PIH prime infrastructure group.

small pih holders can stop the scheme , page-7

  1. 1,720 Posts.
    Blues

    Maybe Bronte are still the best bet for some additional info on this

    I don't know at what part of the recap process when Lowys sold, but I believed they were just one of the large holders of BEPPA before the recap, not just Lowys and Bronte but also Hastings (who had around 7% of BEPPA) and they were all part of the main agitators during the recap process and were pressuring BBI for a better deal for their BEPPA to get the 75% support BBI needed to get the motion across the line, and as a result a part of the recap deal the AETD assets were included as an additional carrot to appease the larger holders


    Ann from BBI 30 October 2009
    Changed arrangements relating to AET&D Option

    Dear Securityholder,
    I am writing to you to advise you of a development in relation to the Recapitalisation which BBI announced to the market on 8 October 2009. As announced on 29 October 2009, in response to concerns raised by some EPS1 holders regarding the proposed AET&D Option (defined below), the Cornerstone Investor has agreed to an amendment under which it will relinquish all the benefit of the proposed AET&D Option in favour of the EPS holders. Under the amendment, EPS holders would receive the value (if any) generated from the exercise of the proposed AET&D Option, in addition to the value outlined in the Notice of Meeting that would be received by them under a successful Recapitalisation. This amendment is subject to consent from BBIs corporate lenders. These arrangements are described in Annexure A and primarily affect EPS holders.
    SECURITYHOLDERS LARGELY UNAFFECTED
    These changed arrangements do not impact the value that Securityholders will receive under the Recapitalisation namely the Capital Distribution of $0.04 per Security and the opportunity (for Eligible Securityholders) to participate in the SPP.
    INDEPENDENT EXPERTS SUPPLEMENTARY OPINION
    The Independent Expert has considered the effect of these changed arrangements, and has confirmed that the Recapitalisation as a whole is fair and reasonable to Securityholders and EPS holders.
    Please see Annexure B for a copy of the Independent Experts updating opinion on the effect of the arrangements detailed in this letter.
    RECOMMENDATION
    The BBI Directors have carefully considered the expected advantages, disadvantages and risks of the Recapitalisation and strongly believe the Recapitalisation represents the best overall outcome for Securityholders. The BBI EPS Limited directors have also reiterated their strong recommendation of the Recapitalisation for EPS holders. The BBI Directors continue to strongly recommend that
    Securityholders vote in favour of the Recapitalisation. The BBI Directors remain of the view that the Recapitalisation generates value for all securityholders and maximises value for EPS holders and if the Recapitalisation does not go ahead, it is likely that Securityholders will receive no value for their Securities.
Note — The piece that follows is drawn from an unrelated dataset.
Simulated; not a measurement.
{"material": "AlN with Lu on 41.7% of the cation sites, stress-free", "series": ["AlN with 20 X on cation sites, in a cell of 48 formula units, stress-free: the element X changes", "AlN with n Lu on cation sites, in a cell of 48 formula units, stress-free: the number n changes"], "method": "Plane-wave PAW DFT in our DFT code, with static nuclei, in a neutral periodic cell of 48 formula units, Al28Lu20N48. Structures were searched with the learned potential PET-MAD, which also proposed the steps, and relaxed on r²SCAN+rVV10's forces at the k-point (¼, ¼, ¼). Values in r²SCAN, PBEsol and LDA are each relaxed again in that functional, on its own lattice, and HSE06's are single points on the r²SCAN+rVV10 structures. Energies, gaps and charges are taken on four k-points that include Γ, after a search for lower electronic states, which also tries spin in the main method, and in the others if the gap is narrow. A gap is between the last filled and the first empty level there, a defect's included. The smooth cutoff is centred at 570 eV, or 510 eV in HSE06. The cell's size and c/a are free, and it keeps its hexagonal or cubic shape. The cations are in one fixed quasi-random arrangement. Coordinations are Hoppe's effective ones, with their weighted bond lengths. The layered structure is the wurtzite's own cell, relaxed with each column's mean buckling held at zero, so it needn't be a minimum. Rock salt and zinc blende have a quasi-random arrangement of their own. Two cells' levels are lined up by the mean electrostatic potential at their N atoms. There is no vibrational, surface or interface energy.", "known_errors": ["The checks against measurements give mean differences, for r²SCAN+rVV10 unless another method is named. Our marks were set beforehand. A value's is in brackets, and changes between compositions or stresses have to be within 50% of their size, with 80% going the right way.", "The lattice constant a, against AlScN and GaScN films: 0.8% off on 13 values (mark 1%); the changes are 31% off; 9 of 9 go the right way. This met our marks.", "The ratio c/a, against AlScN, AlBN, GaScN and ZnMgO films: 0.9% off on 20 values (mark 1.5%); the changes are 33% off; 12 of 12 go the right way. This met our marks.", "The HSE06 gap, against AlScN, AlBN, AlYN and ZnMgO films: 12% off on 13 values (mark 10%); the changes are 39% off; 7 of 8 go the right way. This missed our marks.", "The dopant's share past which rock salt is lower than wurtzite, against where it first appears in films: 33% off on 4 values (mark 25%). This missed our marks. It's 49% against 35 to 40% in AlScN, 37% against 58% in ZnMgO, and 19% against 30% in AlCrN.", "Other dopants weren't checked, nor the effects of vacancies or strain.", "VASP's r²SCAN+rVV10 differs by 1% on 7 energies (of 339 meV per formula unit on average).", "In undoped crystals, on 33 energies (of 350 meV per formula unit on average), the differences from the RPA are 3% for r²SCAN+rVV10, 5% for r²SCAN, 9% for PBEsol, 6% for LDA and 4% for HSE06.", "A doped cell's stress-free phases are searched twice, the second time harder. In 48 random cases, whole runs with one of those searches each ended over 2 meV per formula unit apart in 9 of 158 phases, and their energies between phases differed by 0.4% on average, and 62 meV per formula unit at most. So a lower form may remain.", "Another quasi-random arrangement of the dopants changed 36 energies between phases by 5% on average, and 27 meV per formula unit at most."], "energy_over_the_wurtzite_phase_meV_per_formula_unit": {"layered hexagonal (held flat)": {"r²SCAN+rVV10": 127.6, "r²SCAN": 136.5, "PBEsol": 97.3, "LDA": 93.5, "HSE06": 129.6, "methods_agree_on_the_sign": "yes"}, "rock salt": {"r²SCAN+rVV10": 193.5, "r²SCAN": 238.1, "PBEsol": 132.4, "LDA": 119.2, "HSE06": 217.1, "methods_agree_on_the_sign": "yes"}, "zinc blende": {"r²SCAN+rVV10": 103.1, "r²SCAN": 101.6, "PBEsol": 99.1, "LDA": 101.9, "HSE06": 107.8, "methods_agree_on_the_sign": "yes"}}, "lowest_of_these": {"r²SCAN+rVV10": "wurtzite", "r²SCAN": "wurtzite", "PBEsol": "wurtzite", "LDA": "wurtzite", "HSE06": "wurtzite"}, "changes": {"from": "AlN, stress-free", "the layered hexagonal (held flat) phase's energy over the wurtzite phase's, in meV per formula unit": {"r²SCAN+rVV10": -89.8, "r²SCAN": -90.9, "PBEsol": -87.4, "LDA": -87.7, "HSE06": -86.3, "methods_agree_on_the_sign": "yes"}, "the rock salt phase's energy over the wurtzite phase's, in meV per formula unit": {"r²SCAN+rVV10": -107.4, "r²SCAN": -104.1, "PBEsol": -76.3, "LDA": -74.8, "HSE06": -73.3, "methods_agree_on_the_sign": "yes"}, "the zinc blende phase's energy over the wurtzite phase's, in meV per formula unit": {"r²SCAN+rVV10": 55.2, "r²SCAN": 53.3, "PBEsol": 54.6, "LDA": 56.8, "HSE06": 55.5, "methods_agree_on_the_sign": "yes"}, "the wurtzite phase's gap, in eV": {"r²SCAN+rVV10": -1.58, "r²SCAN": -1.57, "PBEsol": -1.31, "LDA": -1.45, "HSE06": -1.6, "methods_agree_on_the_sign": "yes"}, "the wurtzite phase's last filled and first empty levels, in eV": {"HSE06": [0.21, -1.38]}}, "phases": {"wurtzite": {"search": "PET-MAD relaxed 51 starts, of which 51 kept this phase, and r²SCAN+rVV10 refined 2.", "r²SCAN+rVV10": {"a_A": 3.367, "c_A": 5.138, "c_over_a": 1.526, "mean_u": 0.3953, "least_and_most_buckling_of_a_column_A": [0.3, 0.71], "volume_per_cation_site_A3": 25.22, "by_element": {"Al": {"coordination": 3.9, "bond_A": 1.924, "bader_charge_e": 2.48}, "Lu": {"coordination": 4.0, "bond_A": 2.168, "bader_charge_e": 1.92}, "N": {"coordination": 3.6, "bond_A": 1.987, "bader_charge_e": -2.25}}}, "r²SCAN": {"a_A": 3.371, "c_A": 5.157}, "PBEsol": {"a_A": 3.372, "c_A": 5.124}, "LDA": {"a_A": 3.345, "c_A": 5.071}, "gap_eV": {"r²SCAN+rVV10": 3.31, "r²SCAN": 3.33, "PBEsol": 2.8, "LDA": 2.97, "HSE06": 4.03}}, "layered hexagonal (held flat)": {"r²SCAN+rVV10": {"a_A": 3.545, "c_A": 4.485, "c_over_a": 1.265, "mean_u": 0.5, "least_and_most_buckling_of_a_column_A": [0.0, 0.0], "volume_per_cation_site_A3": 24.41, "by_element": {"Al": {"coordination": 4.2, "bond_A": 1.976, "bader_charge_e": 2.49}, "Lu": {"coordination": 4.7, "bond_A": 2.205, "bader_charge_e": 1.93}, "N": {"coordination": 4.1, "bond_A": 2.047, "bader_charge_e": -2.26}}}, "r²SCAN": {"a_A": 3.551, "c_A": 4.498}, "PBEsol": {"a_A": 3.551, "c_A": 4.465}, "LDA": {"a_A": 3.522, "c_A": 4.421}, "gap_eV": {"r²SCAN+rVV10": 1.74, "r²SCAN": 1.78, "PBEsol": 1.32, "LDA": 1.22, "HSE06": 2.53}, "last_filled_and_first_empty_levels'_shifts_from_the_wurtzite_phase_eV": {"HSE06": [1.12, -0.39]}}, "rock salt": {"search": "PET-MAD relaxed 51 starts, of which 51 kept this phase, and r²SCAN+rVV10 refined 4.", "r²SCAN+rVV10": {"a_A": 4.405, "volume_per_cation_site_A3": 21.37, "by_element": {"Al": {"coordination": 5.1, "bond_A": 2.062, "bader_charge_e": 2.5}, "Lu": {"coordination": 5.7, "bond_A": 2.272, "bader_charge_e": 1.95}, "N": {"coordination": 5.0, "bond_A": 2.13, "bader_charge_e": -2.27}}}, "r²SCAN": {"a_A": 4.42}, "PBEsol": {"a_A": 4.394}, "LDA": {"a_A": 4.355}, "gap_eV": {"r²SCAN+rVV10": 1.58, "r²SCAN": 1.66, "PBEsol": 1.04, "LDA": 0.93, "HSE06": 2.38}, "last_filled_and_first_empty_levels'_shifts_from_the_wurtzite_phase_eV": {"HSE06": [1.01, -0.64]}}, "zinc blende": {"search": "PET-MAD relaxed 51 starts, of which 51 kept this phase, and r²SCAN+rVV10 refined 2.", "r²SCAN+rVV10": {"a_A": 4.665, "volume_per_cation_site_A3": 25.38, "by_element": {"Al": {"coordination": 4.0, "bond_A": 1.925, "bader_charge_e": 2.48}, "Lu": {"coordination": 4.0, "bond_A": 2.168, "bader_charge_e": 1.9}, "N": {"coordination": 3.6, "bond_A": 1.987, "bader_charge_e": -2.23}}}, "r²SCAN": {"a_A": 4.674}, "PBEsol": {"a_A": 4.666}, "LDA": {"a_A": 4.626}, "gap_eV": {"r²SCAN+rVV10": 2.95, "r²SCAN": 2.99, "PBEsol": 2.5, "LDA": 2.52, "HSE06": 3.71}, "last_filled_and_first_empty_levels'_shifts_from_the_wurtzite_phase_eV": {"HSE06": [-0.03, -0.36]}}}, "r²SCAN+rVV10_structure_of_the_wurtzite_phase": {"cell_A": [[10.101, 0.0, 0.0], [0.0, 11.663, 0.0], [0.0, 0.0, 10.275]], "fractional_positions": {"Al": "0.9988 0.0062 0.9916; 0.1650 0.2398 0.9942; 0.9909 0.0086 0.5081; 0.1461 0.2542 0.5098; 0.9935 0.1683 0.7533; 0.1544 0.4094 0.7525; 0.9923 0.6704 0.2645; 0.1524 0.9224 0.2578; 0.9880 0.4943 0.5161; 0.9920 0.6693 0.7439; 0.1573 0.9212 0.7501; 0.3338 0.1739 0.2629; 0.5059 0.4086 0.2653; 0.5155 0.2486 0.5048; 0.5035 0.7519 0.9994; 0.5164 0.9223 0.2559; 0.5071 0.9111 0.7509; 0.8347 0.2507 0.9880; 0.6801 0.0014 0.5105; 0.8357 0.2501 0.5180; 0.6778 0.1636 0.7458; 0.8311 0.4152 0.7493; 0.6616 0.4944 0.9966; 0.8407 0.9108 0.2590; 0.6840 0.4991 0.5101; 0.8328 0.7447 0.5078; 0.6752 0.6669 0.7566; 0.8424 0.9190 0.7419", "Lu": "0.0030 0.1569 0.2450; 0.1572 0.4095 0.2449; 0.9912 0.4957 0.9810; 0.1511 0.7622 0.0065; 0.1485 0.7599 0.4917; 0.3341 0.9983 0.0069; 0.5036 0.2513 0.9995; 0.3358 0.0050 0.4784; 0.3276 0.1621 0.7312; 0.5099 0.4171 0.7324; 0.3345 0.4950 0.0014; 0.3353 0.6748 0.2463; 0.3273 0.4887 0.4907; 0.5191 0.7550 0.5015; 0.3284 0.6751 0.7492; 0.6779 0.9975 0.9864; 0.6727 0.1617 0.2571; 0.8307 0.4183 0.2539; 0.8326 0.7555 0.9920; 0.6703 0.6639 0.2393", "N": "0.9964 0.9821 0.1789; 0.1832 0.2335 0.1803; 0.9899 0.1682 0.4588; 0.1338 0.4079 0.4533; 0.9994 0.0075 0.6920; 0.1406 0.2554 0.6924; 0.9984 0.1677 0.9436; 0.1635 0.3941 0.9406; 0.9961 0.5236 0.1900; 0.1475 0.7618 0.2277; 0.9785 0.6511 0.4520; 0.1396 0.9401 0.4360; 0.9955 0.4996 0.7067; 0.1421 0.7627 0.7048; 0.9969 0.6673 0.9230; 0.1524 0.9343 0.9331; 0.3380 0.0035 0.2301; 0.4898 0.2514 0.2152; 0.3289 0.1950 0.4571; 0.5292 0.4090 0.4578; 0.3347 0.9739 0.6963; 0.5205 0.2358 0.6890; 0.3233 0.1700 0.9386; 0.5111 0.4226 0.9372; 0.3475 0.4884 0.2262; 0.5055 0.7733 0.1882; 0.3345 0.6725 0.4609; 0.5305 0.9311 0.4378; 0.3111 0.4913 0.7058; 0.5239 0.7523 0.7078; 0.3387 0.6785 0.9693; 0.5042 0.9020 0.9331; 0.6810 0.9842 0.1988; 0.8380 0.2511 0.1724; 0.6793 0.1643 0.4673; 0.8340 0.4088 0.4683; 0.6740 0.9975 0.6997; 0.8349 0.2505 0.7023; 0.6829 0.1724 0.9315; 0.8107 0.4075 0.9352; 0.6473 0.4852 0.1821; 0.8501 0.7576 0.2038; 0.6879 0.6529 0.4485; 0.8379 0.9148 0.4525; 0.6906 0.5135 0.6930; 0.8321 0.7533 0.6975; 0.6537 0.6558 0.9489; 0.8570 0.9259 0.9219"}}, "run_times": ["one phase's search with PET-MAD, and its r²SCAN+rVV10 relaxations in our DFT code, 6 runs (96 atoms): 188 to 539 s each on 4 vCPUs (AMD EPYC).", "one route's r²SCAN+rVV10 relaxations and elastic bands in our DFT code, with starts and steps from PET-MAD (96 atoms): 1,092 s on 4 vCPUs (AMD EPYC).", "r²SCAN+rVV10 single points in our DFT code, with a search for lower electronic states and Bader charges (96 atoms): 485 s on 8 vCPUs (AMD EPYC).", "the phases, bands and saddle relaxed again in r²SCAN, in our DFT code, with steps from PET-MAD (96 atoms): 1,107 s on 4 vCPUs (AMD EPYC).", "r²SCAN single points in our DFT code, with a search for lower electronic states (96 atoms): 118 s on 8 vCPUs (AMD EPYC).", "the phases, bands and saddle relaxed again in PBEsol, in our DFT code, with steps from PET-MAD (96 atoms): 1,117 s on 4 vCPUs (AMD EPYC).", "PBEsol single points in our DFT code, with a search for lower electronic states (96 atoms): 79 s on 8 vCPUs (AMD EPYC).", "the phases, bands and saddle relaxed again in LDA, in our DFT code, with steps from PET-MAD (96 atoms): 723 s on 4 vCPUs (AMD EPYC).", "LDA single points in our DFT code, with a search for lower electronic states (96 atoms): 73 s on 8 vCPUs (AMD EPYC).", "HSE06 single points in our DFT code, with a search for lower electronic states (96 atoms): 51 s on one H100."]}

    Jamie Freed, 3 November 2009

    Babcock and Brown Infrastructure has been finding that some of its EPS hybrid holders are hard to please.
    The company and its proposed cornerstone investor, Brookfield Asset Management, last week revised the terms of the payment to EPS holders under the $1.8 billion recapitalisation deal to allow them to receive potential upside available from the sale of the old Alinta assets.
    EPS holders previously had been set to lose any remaining security over BBIs Australian Energy Transmission &
    Distribution division in return for a 43-cents-a-unit payout.
    BBI and independent expert Grant Samuel (and Brookfield, for that matter), seem to think there is very little value
    remaining in AET&D beyond the amount of debt held in the business.
    In that context, it last week agreed for the new manager of the assets, Brookfield, to distribute any upside from the sale to EPS holders on top of the proposed 43-cents-a-unit payout.
    The previously unhappy EPS holders, led by Bronte Capital, think the amended proposal in theory is a step in the right
    direction.
    However, they add the devil is in the detail, and told Insider they still have the following complaints:
    1. The sale process of the AET&D assets is still in the hands of BBI & Brookfield.
    2. The BBI EPS holders will not control the assets that is, BBI & Brookfield will simply sell the assets there is no capacity to recapitalise them for example.
    3. There appears to be no one with fiduciary duties to ensure that the sale process is undertaken for the benefit of the BBI EPS holders one suspects that the assets could simply be sold as quickly as possible by BBI/Brookfield.
    4. The fees proposed to be paid to Brookfield are excessive.
    But even though these EPS holders are unhappy with some of the terms, it could be irrational for them to vote down the
    deal given that even they recognise returns from an administrator could be less than the 43 cents on offer.